World Hum: You lived in China for five years without a car. Do you feel like you missed things during that period?

Peter Hessler: Not really. The Peace Corps actually had a rule that you got thrown out automatically if you were caught driving. The officials at the college [where I was stationed] were impressed that Adam Meier and I knew how to drive, and sometimes they’d ask us to drive back to campus after these drunken banquets, after endless shots of baijiu. We always played by the rules and declined. So I suppose I missed out on that particular driving experience.
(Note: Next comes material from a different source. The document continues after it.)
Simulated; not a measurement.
{"film": "IrSi", "face": "IrSi(011)", "precursor": "IrCl(CO)3", "co_reactants": ["SiH2Cl2"], "about": "A calculated cycle of thermal atomic layer deposition (ALD), in growth on one face of the film itself, so it says nothing of nucleation on another material. Its values are calculated, and use a measurement only where they say so. The precursor and the process may never have been tried, and volatility wasn't calculated. * marks an adsorbed species, (g) a gas and (s) a solid. Formulas show which atoms are joined, and no multiple bonds.", "caveat": "In rev-vdW-DF2's tests of this slab with Cl, CO and an adatom, a finer k-mesh than the energies' moved an energy of adsorption by up to 0.03 eV (1.6%), and more held layers by 0.07 eV (4.1%), where the percentages are of those energies' mean size.", "series": ["Thermal ALD on IrSi(011) with SiH2Cl2, in which the metal's precursor changes", "Thermal ALD on IrSi(011) from IrCl(CO)3, in which the co-reactant changes", "Thermal ALD from IrCl(CO)3 and SiH2Cl2, in which the film or its face changes"], "conditions": "IrCl(CO)3 at 10 Pa for 2 s, then SiH2Cl2 at 100 Pa for 10 s, each followed by 5 s in vacuum.", "method": {"slab": "The slab was cut from the crystal at rev-vdW-DF2's lattice (a = 5.556, b = 3.295, c = 6.265 Å), and is 7.4 Å thick, with its lowest 50% of atoms held and Si outermost. In rev-vdW-DF2 it had the lowest surface energy, by only 1 to 3%, of 38 endings of 9 low-index faces that aren't polar, each in its smallest cell, at chemical potentials midway between those of the film's equilibria with its two neighbouring solids.", "dft": "Plane-wave PAW DFT in our DFT code. Each adsorbed fragment and each step was calculated alone on a slab about 11 to 14 Å wide. Learned potentials proposed poses and paths, and rev-vdW-DF2 gave the structures and the adsorbates' harmonic vibrations. r²SCAN+rVV10, optB88-vdW and RPBE are single points on those. optB88-vdW is close kin to rev-vdW-DF2, so their agreement shows little. RPBE has no dispersion, and can leave a molecule unbound on those structures, which acts as a false barrier to its landing, so its kinetics means little for bulky precursors.", "network": "The steps were listed by rule: the loss of each ligand, the scissions of small fragments, chosen transfers of H and of ligands, and the ways to volatile products. A step outside that list may be faster. A metal complex or silane that any of our cycles doses is taken only in the pose in which it lands, even where a step makes it on the face. Some have a form that is lower by 0.2 to about 2 eV, so such a step can be far too slow.", "rates": "Harmonic transition-state theory, on the adsorbates' own modes less a saddle's lowest, with those under 50 cm⁻¹ raised to that, and ideal gases with their full entropy. There's no tunnelling, and equivalent paths count once. Diffusion and a molecule's landing in its adsorbed state are assumed to have no barrier. An atom joins or leaves a solid, with no barrier, as a bare adatom. On a flat face a lone one usually lies well above the solid, so the last ligand may leave more easily at a real step or island. A metal atom can also do so with one of the face's O, as at a kink, and in a further run with one halogen. Either can give etching, which may or may not be real. Where DFT's layers of a compound film's own elements, or of Al or Zn, gather into islands, atoms also pass straight between those and the solids, which can speed etching as well as growth, though a step's values are a lone adatom's. Other atoms first have to leave theirs.", "simulation": "Our own mean-field rate equations, with 15 sites a nm² and nothing fitted to measurements, ran from the clean face until the cycles repeated, or for 20 to 100 cycles. A longer run, or shorter time steps, can change an outcome, even one that isn't marked as still changing. By-products never return, one with a metal, Si or B but no C or H leaves no faster than its vapour pressure in that functional allows (where it isn't also a reactant, and the calculated solids and 100 Pa of O2 can make it up; RPBE's is often many powers of ten above the others', and can give false etching), and the face keeps its structure. In a cycle, residues stay on top and block the face, and a solid that their chemical potentials favour is only noted. The precursor was also run by itself, on the steps that all its cycles on this face share, and once more with its metal's carbides, nitrides, oxides and phosphides free to grow and one atomic layer of the film within reach. Any carbon of its own can also become graphite, with no barrier, in a third such run, and in no other. No other solid has a surface of its own, so the model can miss the growth of an oxide that ends a real window. The metal and each calculated compound of the film's two elements can grow, with no barrier to nucleation or to mixing, though a bare metal atom reaches a compound only through its pure solid, and one atomic layer of the earlier film can react in each cycle, or in the whole of a reactant's run by itself. Many windows rest on that depth: with four layers, the growth or the precursor used moved by over 10%, at the usual dose or a hundredfold one, at 59% of 1,936 points in compounds' windows in rev-vdW-DF2. Si or B that nothing takes up stays adsorbed, so its dose limits itself by assumption. A gas whose solids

I think the timing for the license was good. When I first started freelancing full time, in 1999, I did a lot of travel by train. And I had traveled by train and boat during my Peace Corps years. So I spent some time seeing the country from that perspective, but by 2001 I was ready for a new mode of transportation. I appreciated some of the things that a car allowed me to do—report more freely, for example, going wherever I pleased. It gave me more flexibility in terms of being able to camp. And it allowed me to avoid hiring a local driver who might tip off the authorities. By that point I had been reporting long enough to know some of these pitfalls. Also, like a lot of people from the Midwest, I’ve always enjoyed driving. I just like being on an empty road, and there are a lot of them in western China.

It seems that being able to drive opened up new parts of China to you, which you hadn’t known before. How did it change the way you saw the country?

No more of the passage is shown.